Belmont Stakes Records Not Meant to Be Broken

Image: 
Description: 

Secretariat's 31-length victory is one of the Belmont Stakes' most famous records. (Photos by Horsephotos)
American Pharoah has captured the world’s attention as he attempts to become the 12th Triple Crown winner in history at Belmont on June 6.
Capturing the Triple Crown would be quite an accomplishment in a race rich in history. We’ve waited more than three decades to see a horse achieve the elusive feat of winning all three races. And it isn’t out of the realm of possibility that he can do it, despite the longstanding pessimism that surrounds the Triple Crown.
While the Triple Crown will surely be captured again, if not by American Pharoah then by another horse, there are some accolades and accomplishments in the Belmont Stakes that probably will never be duplicated in the sport.
1. Secretariat’s Belmont
Secretariat’s victory in the 1973 Belmont Stakes is a singular event in the sport of horse racing. His final time of 2:24 flat was fully two seconds faster than the previous record for the1 ½-mile race and established a new world record. No horse has ever come close to it and it’s very likely no horse ever will. Andrew Beyer calculates that the Beyer Speed Figure for the race would have been 139, the highest number he has ever given to any horse in any race.

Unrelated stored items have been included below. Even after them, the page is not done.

Calculated properties

orthorhombic AuEuCaN in Cmcm, No. 63
functional: r²SCAN
calculated Eg: 0.00 eV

{"formula": "Hf2CS", "sg": "R3m", "xc": "r2SCAN+SOC", "formation energy [eV per atom]": -1.51}
{"formula": "CsSnH", "sg": "P21/m", "xc": "rSCAN", "remark": "doubtful: it includes the strain energy of another functional's geometry", "formation energy [eV per atom]": -0.27}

First-principles data

| Crystal | Space group | Case | Functional | d_min(B–Si) at the defect (64-atom host supercell, 1 k-point) [angstrom] | net spin magnetic moment [μB] |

The margin of victory was a record as well. The 31-length gap between Secretariat and the runner-up shattered the previous record of 25 lengths set by Count Fleet in 1943. Both the time and the margin are records that probably will never be broken — not just because of Secretariat’s greatness, but also because there are fewer and fewer races run at 1 ½ miles on dirt! The opportunities to beat that time are few and far between. However, a high percentage of the best 3-year-olds tend to run every year in the Belmont Stakes. If there was a horse who could beat Secretariat’s time, that horse would have the chance in the Belmont. 
SECRETARIAT'S BELMONT STAKES

2. Woody Stephens’ Belmont streak
Trainer Woody Stephens won the Belmont Stakes every year from 1982 through 1986. He won with Conquistador Cielo (1982), Caveat (1983), Swale (1984), Creme Fraiche (1985), and Danzig Connection (1986). The only trainer to ever come close to this was D. Wayne Lukas’s three straight wins in the 1990s. Woody Stephens’s record is made all the more notable by the fact that only one of his five straight winners was the favorite in the race! His secret? Only one of the five winners, 1984 Derby winner Swale, ran in the first two legs of the Triple Crown. Of the other four only Caveat – third in the Kentucky Derby - previously ran in a Triple Crown race at all. Stephens targeted the Belmont and brought his horses to the race fresh, and it paid off.
STEPHENS LEADS SWALE INTO THE BELMONT WINNER'S CIRCLE

3. Seattle Slew’s undefeated streak to the Triple Crown
When Seattle Slew won the Triple Crown in 1977 he was the first and only horse to win the Triple Crown with an undefeated record. Slew was entered in another race that year after winning the Belmont, the Swaps Stakes at Hollywood Park. He lost to J. O. Tobin, a horse he defeated soundly in the Preakness. Seattle Slew got some time off after that loss to rest and recuperate. He came back in 1978 to race as a 4-year-old. He faced off later that year against the 1978 Triple Crown winner Affirmed, the first time (and probably last time, another feat that will likely never be matched) two Triple Crown winners raced against each other, in the Marlboro Cup at Belmont. The elder Seattle Slew beat Affirmed by three lengths and was less than a second off of beating another Belmont record set by Secretariat for 1 ⅛ miles. One thing about Slew’s undefeated streak to the Triple Crown - it can never be broken, only tied!